Video Image Master Express lets you extract frames from videos or create video slideshows
Extracting a series of frames from a video can be a great way to summarize its contents, but getting the precise results you need is often a challenge. We recently looked at Free Video to JPEG Converter, for instance, and while the program was easy to use, it had limited extraction options.
If you need more power, then you might prefer the free Video Image Master Express. It provides a host of ways to define exactly how your frames should be extracted, and as a bonus it can also combine still images of your own into a simple video slideshow.
After an easy installation (no adware to worry about), the program launches with a straightforward interface. There are two main tabs – "Video > Images" covers frame extraction, "Images > Video" creating slideshows -- and clicking either of these displays all the relevant options.
Choose the "Video > Images" option, for instance, and you’re first able to load your source file. Simple sliders then allow you to choose the section of video which you’d like to use.

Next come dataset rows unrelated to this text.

DFT results

[r2SCAN] Ca1 Ge1 O6 Se1 (P-31c): elastic shear modulus = 69.1 GPa, E = 176 GPa, ν = 0.27, crystal density = 4.58 g/cm^3, K = 118 GPa, universal elastic anisotropy (A_U) = 1.1
[r²SCAN+rVV10] Cs2 Mn1 P2 Se6 (P21/c): elastic shear modulus = 8.9 GPa, E = 23.1 GPa, ν = 0.30, crystal density = 4.34 g/cm^3, K = 18.4 GPa, universal elastic anisotropy (A_U) = 3.1
[r²SCAN+U] K2 Mn1 Na1 O4 (Fddd): elastic shear modulus = 23.5 GPa, E = 59.7 GPa, ν = 0.27, crystal density = 2.94 g/cm^3, K = 43.3 GPa, universal elastic anisotropy (A_U) = 0.32
[r2SCAN] Pd1 Y2 Zn3 (Pmm2): elastic shear modulus = 31.2 GPa, E = 82.9 GPa, ν = 0.33, crystal density = 6.64 g/cm^3, K = 76.4 GPa, universal elastic anisotropy (A_U) = 0.27
[r2SCAN] Cd1 Cs2 O6 Se2 (R-3m): elastic shear modulus = 19.7 GPa, E = 51.3 GPa, ν = 0.30, crystal density = 5.09 g/cm^3, K = 39.9 GPa, universal elastic anisotropy (A_U) = 1.1
[r2SCAN] Sr2AgWO6 (C2/m): elastic shear modulus = 36.6 GPa, E = 99.0 GPa, ν = 0.35, crystal density = 6.78 g/cm^3, K = 102 GPa, universal elastic anisotropy (A_U) = 1.7
[r2SCAN] VPt2Al4 (R-3m): elastic shear modulus = 86.4 GPa, E = 219 GPa, ν = 0.27, crystal density = 8.43 g/cm^3, K = 159 GPa, universal elastic anisotropy (A_U) = 0.27
[r2SCAN] B3 Ba7 Br1 O13 Si1 (P63mc): elastic shear modulus = 30.1 GPa, E = 79.1 GPa, ν = 0.31, crystal density = 5.30 g/cm^3, K = 70.1 GPa, universal elastic anisotropy (A_U) = 0.17
[r2SCAN] Ca1 O2 (C2/c): elastic shear modulus = 47.5 GPa, E = 123 GPa, ν = 0.29, crystal density = 3.15 g/cm^3, K = 98.6 GPa, universal elastic anisotropy (A_U) = 0.27 [expt.: Ca1 O2 (I4/mmm): density = 3.23 g/cm³]
[r2SCAN] Ba1 K2 Nb2 O7 (I4/mmm): elastic shear modulus = 53.3 GPa, E = 137 GPa, ν = 0.28, crystal density = 4.81 g/cm^3, K = 99.7 GPa, universal elastic anisotropy (A_U) = 1.9
[r2SCAN] Cu3 La2 Pt1 (Fmmm): elastic shear modulus = 14.0 GPa, E = 39.7 GPa, ν = 0.42, crystal density = 8.71 g/cm^3, K = 80.8 GPa, universal elastic anisotropy (A_U) = 1.6
[r2SCAN] Ge12 Nd1 Pt4 (Im-3): elastic shear modulus = 21.8 GPa, E = 61.6 GPa, ν = 0.41, crystal density = 9.23 g/cm^3, K = 119 GPa, universal elastic anisotropy (A_U) = 1.5
[r2SCAN] B12 H12 Th1 (Cc): elastic shear modulus = 8.3 GPa, E = 20.8 GPa, ν = 0.25, crystal density = 2.52 g/cm^3, K = 12.6 GPa, universal elastic anisotropy (A_U) = 2.3
[r²SCAN+rVV10] La6AsP2S3 (C2/m): elastic shear modulus = 46.6 GPa, E = 117 GPa, ν = 0.26, crystal density = 5.51 g/cm^3, K = 80.9 GPa, universal elastic anisotropy (A_U) = 1.2
[r²SCAN+rVV10] C9H6S2 (P-1): elastic shear modulus = 6.8 GPa, E = 17.3 GPa, ν = 0.27, crystal density = 1.56 g/cm^3, K = 11.9 GPa, universal elastic anisotropy (A_U) = 2.0
[r2SCAN] Nb5 Ta4 (I4/mmm): elastic shear modulus = 46.7 GPa, E = 129 GPa, ν = 0.39, crystal density = 12.2 g/cm^3, K = 188 GPa, universal elastic anisotropy (A_U) = 0.24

The program provides many ways to define which frames should be extracted. You can opt for every Nth frame, for instance, or one frame every X seconds. And you’re able to set a total number of frames, leaving Video Image Master Express to choose an evenly spaced set.
There’s an option to extract a frame every time the scene changes. This isn’t too smart, or accurate (it’s just triggered whenever the change between frames is greater than a percentage value you define), but it’s good enough for many purposes, and is way more than we expected from a free tool.
You even get the ability to create composite images, single JPEGs which each contain multiple frames in whatever number of rows and columns you need.
A host of post-processing options then help you deliver the best results. The images can be resized, for instance; rotated, or flipped; if you don’t want to export JPEGs then there are plenty of other formats available, and you can define the output file names, too.
By comparison, the "Images > Video" function looks relatively weak, but if you occasionally need to build video slideshows then it might be useful. You can import single images or entire folders, then reorder them as you like; there are options to set the output video size, and its frame rate; and you can add a custom soundtrack, as well as configuring its volume and tempo.
We have one or two small issues with the program. There are a few extraction options which aren’t entirely clear: what’s the difference between extracting a "Total" of five frames, and an "Express Total" of five frames, for instance? We’re not sure, and the rather basic help doesn’t explain.
For the most part, though, Video Image Master Express does a great job, particularly in extracting frames from videos, and if that’s a task which interests you then we’d recommending giving the program a try.